Episode 129 of Thinking Elixir. Tracking, analyzing and visualizing time series data can add a lot of business value to a project! We met up with Dave Lucia to learn more about Timescale DB, a PostgreSQL extension that adds time series tools to our regular database. Dave also created a timescale hex package to make it easier to work with hypertables and hyperfunctions. We learn why Timescale DB makes sense over other options, how to get started with it, example use cases, helpful resources and more!
We’ve been using TimescaleDB at CargoSense for a couple of years now, and it has worked really well for us.
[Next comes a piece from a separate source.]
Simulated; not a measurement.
{"series": "Thermal ALD on MnP-type RhSi(011) with SiCl4 and then H2", "what_changes": "the metal's precursor", "about": "These values are gathered from the members' own records, and the series may have further members that aren't given here. A pair of members is compared in the methods that have both. The methods disagree on it if two put it in opposite orders, each by more than any stated margin, and it's otherwise too close to tell if one is within that margin. Signs are counted likewise. A percentage is null where the mean size is within the margin. Agreement between methods doesn't show that they're right.", "quantities": [{"quantity": "the lowest temperature at which the precursor by itself goes on depositing its metal, or a carbide, nitride, oxide or phosphide of it, in K", "methods_and_checks": ["Our own mean-field simulations of thermal ALD on one face of the film, every 25 °C from 50 to 650 °C, with rate constants from plane-wave DFT: rev-vdW-DF2's structures and vibrations, and each functional's single points. Doses are 10 Pa of the precursor for 2 s and 100 Pa of each co-reactant for 10 s. optB88-vdW is close kin to rev-vdW-DF2, and RPBE has no dispersion, which can give a molecule a false barrier to landing. The model has only the film's own surface and buries free carbon only where a quantity says so, so it can miss the decomposition that ends a real window. It assumes that by-products never return, so that an uphill cycle can run, that a dose of Si or B limits itself, and that just one layer of a compound film can react in a cycle, and mixes freely. It also assumes that H and a co-reactant's own species don't crowd the precursor's, though in DFT's layers they do. Many windows rest on that, so a note gives rev-vdW-DF2's value with shared crowding where it differs. Each cycle has its own list of steps, whose choice can change a carbon-bearing precursor's growth hundreds of times, and decide whether there is any. A full layer can jam, since a step's products need their whole size in it, which can give a false lack of growth. Growth can be very sensitive to those sizes: making one residue 7% smaller cut one cycle's a hundredfold, and giving fragments that differ only in H their own sizes, in place of one, moved some onsets by over 200 K, in several functionals alike. Growth counts as the film's where it's near its composition, the precursor doesn't go on depositing with its residues, and no one foreign solid stays favoured, with over one atom a nm² of its foreign elements on the face, through all the doses (in unlimited growth, the precursor's). One usually is after some dose, so a real film may be impure. All four functionals put every checked deposition from a halide, a carbonyl or RuO4 too far uphill, by about half of its enthalpy's mean size, so a lack of growth, or etching, may be false even where they agree. This model missed our pass mark against published processes (70% of each outcome right, and temperatures within 50 K, better than guessing their median and 75% in order). So did an earlier version, whose cases guided its changes. It ran at its own doses, on flat faces, and is fitted to no case, but wasn't built blind to any. Growth counted, self-limited or not, at any temperature that the paper tried, unless one foreign solid stayed favoured. The figures are rev-vdW-DF2's. Its new cases are too few for a pass. Of 6 processes that grew the metal, it grew it in 3, but all of those are just old cases with one more dose. In 6 that grew an oxide or a nitride, it grew no metal, but nothing else either. For 7 precursors, its temperatures of decomposition were a mean 226 K from the published ones (43% of the absolute temperature; +162 K with its sign), or 123 K (24%; +37 K) if their carbon can become graphite, against 85 K for guessing their median. Many of the published ones are only upper bounds, and one is disputed. On the old cases, which are no test of the changes, it grew the metal in 19 of the 24 that did (RPBE in 4, and rev-vdW-DF2 in 1 if every adsorbate crowds every other), and wrongly in 3 of the 11 that didn't. It was off by 78 K (16%; +58 K) in 18 lowest reported temperatures of growth, against 47 K for guessing, and by 267 K (50%; +255 K) in 8 of decomposition, or 126 K (24%; +37 K) with graphite, against 86 K. Temperatures outside 50 to 650 °C count as those ends, and without graphite 9 of the 15 precursors didn't decompose below 650 °C. Most of the processes that grew the metal burn the ligands of Ru, Rh or Ir, and none confirms the model's growth from a chloride, or of a silicide or an aluminide."], "members": [{"member": "Rh(C2H4)2Cp", "note": "No temperature can be given in rev-vdW-DF2, r²SCAN+rVV10, optB88-vdW and RPBE. The precursor's carbon has no sink in the model's main runs, so any that stays shuts the face, and limits the growth by assumption. A lack of deposition by the precursor alone, or a window's upper end, is therefore no sign that it's stable. In the other limit, if its carbon can also become graphite with no barrier, which may be too easy, the precursor alone first goes on depositing at 625 °C in rev-vdW-DF2. Only bare C atoms and chains become graphite, so any other fragments can jam the face, and delay that by over 100 K."}, {"member": "Rh(CH2CHCH2)(CO)2", "note": "Any metal from the precursor by itself grows at this compound face's rates, though it would soon cover the face, so such growth may be false. The precursor's carbon has no sink in the model's main runs, so any that stays shuts the face, and limits the growth by assumption. A lack of deposition by the precursor alone, or a window's upper end, is therefore no sign that it's stable. In the other limit, if its carbon can also become graphite with no barrier, which may be too easy, the precursor alone first goes on depositing at 300 °C in rev-vdW-DF2. Only bare C atoms and chains become graphite, so any other fragments can jam the face, and delay that by over 100 K.", "rev-vdW-DF2": 573.0, "r²SCAN+rVV10": 598.0, "optB88-vdW": 598.0, "RPBE": 523.0}, {"member": "Rh(CH2CHCH2)3", "note": "With shared crowding, 598 K. Any metal from the precursor by itself grows at this compound face's rates, though it would soon cover the face, so such growth may be false. As the precursor lands, a ligand already lets go of much of its hold on the metal, so its binding includes that, and its first barriers aren't those of the whole molecule. Whether a search finds such a form is partly chance, and can make similar precursors' binding differ by over 2 eV. The precursor's carbon has no sink in the model's main runs, so any that stays shuts the face, and limits the growth by assumption. A lack of deposition by the precursor alone, or a window's upper end, is therefore no sign that it's stable. In the other limit, if its carbon can also become graphite with no barrier, which may be too easy, the precursor alone first goes on depositing at 300 °C in rev-vdW-DF2. Only bare C atoms and chains become graphite, so any other fragments can jam the face, and delay that by over 100 K.", "rev-vdW-DF2": 573.0, "r²SCAN+rVV10": 623.0, "optB88-vdW": 623.0, "RPBE": 598.0}, {"member": "Rh(Me-amd)(CO)2", "note": "Any metal from the precursor by itself grows at this compound face's rates, though it would soon cover the face, so such growth may be false. As the precursor lands, a ligand already lets go of much of its hold on the metal, so its binding includes that, and its first barriers aren't those of the whole molecule. Whether a search finds such a form is partly chance, and can make similar precursors' binding differ by over 2 eV. The precursor's carbon has no sink in the model's main runs, so any that stays shuts the face, and limits the growth by assumption. A lack of deposition by the precursor alone, or a window's upper end, is therefore no sign that it's stable. In the other limit, if its carbon can also become graphite with no barrier, which may be too easy, the precursor alone first goes on depositing at 175 °C in rev-vdW-DF2. Only bare C atoms and chains become graphite, so any other fragments can jam the face, and delay that by over 100 K.", "rev-vdW-DF2": 448.0, "r²SCAN+rVV10": 473.0, "optB88-vdW": 423.0, "RPBE": 473.0}, {"member": "Rh(acac)(CO)2", "note": "No temperature can be given in r²SCAN+rVV10 and optB88-vdW. With shared crowding, 848 K. Any metal from the precursor by itself grows at this compound face's rates, though it would soon cover the face, so such growth may be false. As the precursor lands, a ligand already lets go of much of its hold on the metal, so its binding includes that, and its first barriers aren't those of the whole molecule. Whether a search finds such a form is partly chance, and can make similar precursors' binding differ by over 2 eV. The precursor's carbon has no sink in the model's main runs, so any that stays shuts the face, and limits the growth by assumption. A lack of deposition by the precursor alone, or a window's upper end, is therefore no sign that it's stable. In the other limit, if its carbon can also become graphite with no barrier, which may be too easy, the precursor alone first goes on depositing at 575 °C in rev-vdW-DF2. Only bare C atoms and chains become graphite, so any other fragments can jam the face, and delay that by over 100 K.", "rev-vdW-DF2": 823.0, "RPBE": 848.0}, {"member": "Rh(acac)3", "note": "No temperature can be given in r²SCAN+rVV10 and RPBE. With shared crowding, 823 K. Any metal from the precursor by itself grows at this compound face's rates, though it would soon cover the face, so such growth may be false. The precursor's carbon has no sink in the model's main runs, so any that stays shuts the face, and limits the growth by assumption. A lack of deposition by the precursor alone, or a window's upper end, is therefore no sign that it's stable. In the other limit, if its carbon can also become graphite with no barrier, which may be too easy, the precursor alone first goes on depositing at 475 °C in rev-vdW-DF2. Only bare C atoms and chains become graphite, so any other fragments can jam the face, and delay that by over 100 K.", "rev-vdW-DF2": 773.0, "optB88-vdW": 923.0}, {"member": "RhCl3", "note": "Any metal from the precursor by itself grows at this compound face's rates, though it would soon cover the face, so such growth may be false. In rev-vdW-DF2, if it is as volatile as RhI3, RhCl3's dose is over 10,000 times its vapour pressure at 50 to 575 °C, so it would probably just condense there. The model doesn't let it, so any growth there may be false. Near or below the simulated amounts of Cl*, DFT's layers rebuild the face or react, so their saturation is unsure, and a real face may go on reacting.", "rev-vdW-DF2": 423.0, "r²SCAN+rVV10": 498.0, "optB88-vdW": 423.0, "RPBE": 348.0}, {"member": "RhCp(CO)2", "note": "No temperature can be given in rev-vdW-DF2, r²SCAN+rVV10, optB88-vdW and RPBE. The precursor's carbon has no sink in the model's main runs, so any that stays shuts the 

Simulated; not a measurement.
{"formula": "CaAl2Si2O8", "space_group": "P-1", "property": "point defect", "of": {"defect": "Nd on Ca's site", "site": ["Ca", "2i", 0.1892, 0.0816, 0.0767]}, "method": {"name": "HSE06 supercell at one k-point, with the atoms held where r²SCAN left them after a search in PBEsol, and corrected for its size, with the 4f electrons of Nd held in the core, as many as Nd³⁺ has", "program": "VASP 6.6.1, with our DFT code for the band gap and the permittivities, and pydefect 0.10.1 for the correction", "known_error": "This sort of defect wasn't checked systematically, but donors' levels deeper than 0.1 eV were 0.3 eV from measured ones on average, and anion vacancies' 0.5 eV; any level at which the 4f shell of Nd gains or loses an electron is missing, and so is any charge that needs one."}, "notes": ["Only the nearest neighbours are listed, so longer bonds may be left out.", "The remaining notes are on the crystal's structure and ground state.", "The gap in r²SCAN is typically 20 to 30% too narrow, by our tests."], "caution": "Some of these results are doubtful; see the notes after them.", "values": {"host_band_gap_eV": 6.72, "stable_charges": [1, 0], "further_charges_may_be_stable": true, "transition_levels": [{"charges": "+1/0", "above_valence_band_eV": null, "below_conduction_band_eV": null}]}, "structure": {"cell": {"a": 8.149, "b": 8.765, "c": 9.474, "alpha": 89.68, "beta": 82.3, "gamma": 84.89}, "sites": [["Ca", "2i", 0.1892, 0.0816, 0.0767], ["Ca", "2i", 0.2677, 0.4224, 0.5], ["Al", "2i", 0.0238, 0.7778, 0.555], ["Al", "2i", 0.1114, 0.7278, 0.0475], ["Al", "2i", 0.3802, 0.4324, 0.8101], ["Al", "2i", 0.4997, 0.0598, 0.3112], ["Si", "2i", 0.0016, 0.4458, 0.2061], ["Si", "2i", 0.1064, 0.07, 0.706], ["Si", "2i", 0.4044, 0.7607, 0.4459], ["Si", "2i", 0.4762, 0.7462, 0.9544], ["O", "2i", 0.0066, 0.0651, 0.331], ["O", "2i", 0.0088, 0.7002, 0.8982], ["O", "2i", 0.026, 0.12, 0.8703], ["O", "2i", 0.0664, 0.3778, 0.3531], ["O", "2i", 0.089, 0.2071, 0.5901], ["O", "2i", 0.1337, 0.5592, 0.1377], ["O", "2i", 0.1828, 0.4658, 0.7539], ["O", "2i", 0.2282, 0.6983, 0.5108], ["O", "2i", 0.2924, 0.8255, 0.0217], ["O", "2i", 0.295, 0.0102, 0.7122], ["O", "2i", 0.3725, 0.9148, 0.3596], ["O", "2i", 0.3955, 0.2802, 0.9289], ["O", "2i", 0.4329, 0.1314, 0.1536], ["O", "2i", 0.4455, 0.5958, 0.8723], ["O", "2i", 0.4748, 0.2154, 0.4325], ["O", "2i", 0.4974, 0.3887, 0.6414]], "relaxed_in": "r²SCAN", "starting_structure": "a calculated one from the Materials Project"}, "ground_state": {"method": "r²SCAN", "program": "our DFT code", "energy_above_hull_meV_per_atom": 4, "magnetic_order": "none"}, "notes_on_the_results": {"notes": ["Charges from +1 to −1 were calculated, in a supercell of 104 atoms whose images lie 11.4 Å apart. There, at one mean-value k-point, away from Γ, VASP relaxed 13 defect structures with PBEsol, and then, with r²SCAN, the best at each charge that the defect held. A relaxation stops, often at its first step in the second functional, once it is predicted to gain under 4 meV more in the first or 8 meV in the second, and that gain is counted. One that runs out of steps may have up to 50 meV left. The size correction (after Kumagai and Oba) uses a static permittivity of 5.5 to 10.2 by axis. Of two sites it is on the one that is lowest at a charge of +1, by 0.02 eV in PBEsol. Its other charges were started only there, and on another site its levels may differ.", "VASP then ran HSE06 on two of the defect's structures and on the perfect cell, with the atoms held. Those are the states that were stable in r²SCAN or might become so, and the hybrid hasn't tested any other charge. The valence-band top is the perfect cell's highest level, moved by r²SCAN's step from its k-point to the true top, and the gap of 6.7 eV is HSE06's by our DFT code.", "As the Fermi level rises through the gap, the defect's charge goes from +1 to 0. (+1/0) isn't settled: at a charge of 0, the study in r²SCAN, with self-interaction taken out, traps its electron, and the hybrid binds it less than that study does, and by under 0.6 eV if at all, on a structure from that study. It isn't known whether the defect can turn negative.", "Counting from the valence-band top, the study from r²SCAN's energies, in the same gap, has (+1/0) at 5.36 eV. That study's energy at a charge of 0 isn't plain r²SCAN's, whose self-interaction tends to spread a carrier. The trapped electron's energy is taken from its orbital, as calculated in the same structure without that carrier. Not all of that study's levels are settled.", "At a charge of +1, it has 7 O at 2.31 to 2.67 Å, where Ca had 7 O at 2.28 to 2.77 Å.", "With self-interaction taken out, the study in r²SCAN traps an electron 1.36 eV from the conduction-band bottom, at a charge of 0. Methods can differ by half an eV or more on such a carrier, even on one structure.", "The 4f electrons of Nd are held in the core, so any band edge, level or trapping that they would bring is left out. At a charge of −1 the extra electrons spread widely from each of the search's usual starting structures that settled in PBEsol, whose conduction band lies too low. So four distorted starting structures were relaxed again at a k-point where that band lies 0.65 eV higher. The lowest structure that kept those electrons localised was relaxed in r²SCAN at the usual k-point, and kept them there too.", "These further numbers aren't settled. A state at a charge of 0 isn't counted, since a carrier is bound less than in r²SCAN with its self-interaction taken out. If it is counted, then by HSE06's own states, at +1 and 0, (+1/0) lies 0.51 eV below the conduction-band bottom.", "No starting structure put a second electron into the first one's distortion, so a state with two may lie lower than any here, which would deepen its level or add one.", "HSE06 often makes so wide a gap too narrow, by a few tenths of an eV or, in the widest, by over 2 eV, so levels may lie further from one edge or both than is given, and one just inside the true gap may be missed.", "Another form of this crystal is 4 meV per atom lower, so this one may be unstable to a distortion that this supercell can't hold."]}, "run_times": {"this_property": ["Our DFT code, r²SCAN single point (52 atoms, 16 k-points): 9 s on 16 vCPUs (AMD EPYC).", "Our DFT code, HSE06 single point (52 atoms, 12 k-points): 2.5 min on 32 vCPUs (AMD EPYC).", "Our DFT code, r²SCAN single point with band energies (52 atoms, 36 k-points, bands at 4 k-points): 17 s on 16 vCPUs (AMD EPYC).", "Our DFT code, r²SCAN DFPT Γ-point phonons, permittivity and Born charges with their ground state (52 atoms, 16 k-points, further k-points of its own for the field's response): 9 s on one H100 GPU.", "pydefect, finite-size charge corrections, 18 runs: 2 to 4 s each on 4 vCPUs, summing to 50 s.", "Its runs, timed or not, include those on the perfect crystal, and the semilocal search for the defect's structures."]}}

In particular, the compression feature gives us 96%+ compression rate which makes a huge difference. Concretely we have a ~terrabyte’s worth of data taking up 55 gigabytes and for our query patterns, we see negligible performance performance impact for queries on compressed chunks.
For us it’s a sweet spot on trade offs. We get to keep the simplicity of running “just” postgres, we get to keep all our transactional guarantees with other code, and we also get to store bunch of timeseries data.
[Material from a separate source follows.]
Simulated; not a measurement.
{"material": "amorphous Si₀.₆B₀.₄O₀.₇₂N₀.₇₂ on GaN", "family": "amorphous insulators on GaN and silicon carbide", "design": {"channel": "GaN", "host": "Si", "guest": "B", "share": 0.4, "nitrogen": 0.5}, "what": "one periodic stack of amorphous Si₀.₆B₀.₄O₀.₇₂N₀.₇₂ and GaN(0001), with two interfaces", "formula": "Ga120B23H18N165O44Si34", "method": "Quenched from the melt with the learned potential PET-MAD, and partly relaxed in r²SCAN with the channel's inner planes held. The barriers use this stack's line-up, HSE06 edges for the channel, and dielectric-dependent PBE0 edges for the vibrating glass. The channel is two mirrored halves, whose backs are capped with hydrogen and face each other across a gap.", "check_against_measurements": {"summary": "Barriers for holes were compared with 18 photoemission values from three groups, mostly of simple oxides on GaN. A change of insulator within one group's values was 0.63 eV off, against 1.03 eV for predicting no change, but among the metal oxides alone it was hardly better than predicting no change. Barriers for electrons failed the same check (1.6 eV off, no better than no change), and oxynitrides, the interface's own dipole and the other properties are unchecked.", "properties": {"barrier for holes": {"bar": "missed, with an error in a change of 0.63 eV, where 0.5 was allowed and predicting no change gives 1.03", "least_change_taken_as_resolved": "0.65 eV"}}, "failed": {"barrier for electrons": "an error in a change of 1.63 eV, against a bar of 0.50 and 1.60 for predicting no change"}}, "known_limit": "Against 12 measured cases on GaN and SiC, ten of this method's conduction edges were within about 0.8 eV, as often high as low. MgO's was about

The only “gotcha” is that, like all partitioned tables, you need to be storing “relevant time range” values around so that you can query the right range. Eg if you had a sensor and you wanted to query its temperature readings in a shipment, you’d want to do a query like
Repo.all(from r in Reading, where: r.sensor_id == ^sensor.id, where: r.recorded_at >= ^shipment.starts_at and r.recorded_at <= ^shipment.ends_at
r.recorded_at >= ^shipment.starts_at and r.recorded_at <= ^shipment.ends_at bit is important, even if a sensor is never used in multiple shipments because you need to help the query planner know in which chunks to go looking for readings.
I’m glad to hear you’ve had such a good experience with it as well. And thanks for the query tip. Very helpful!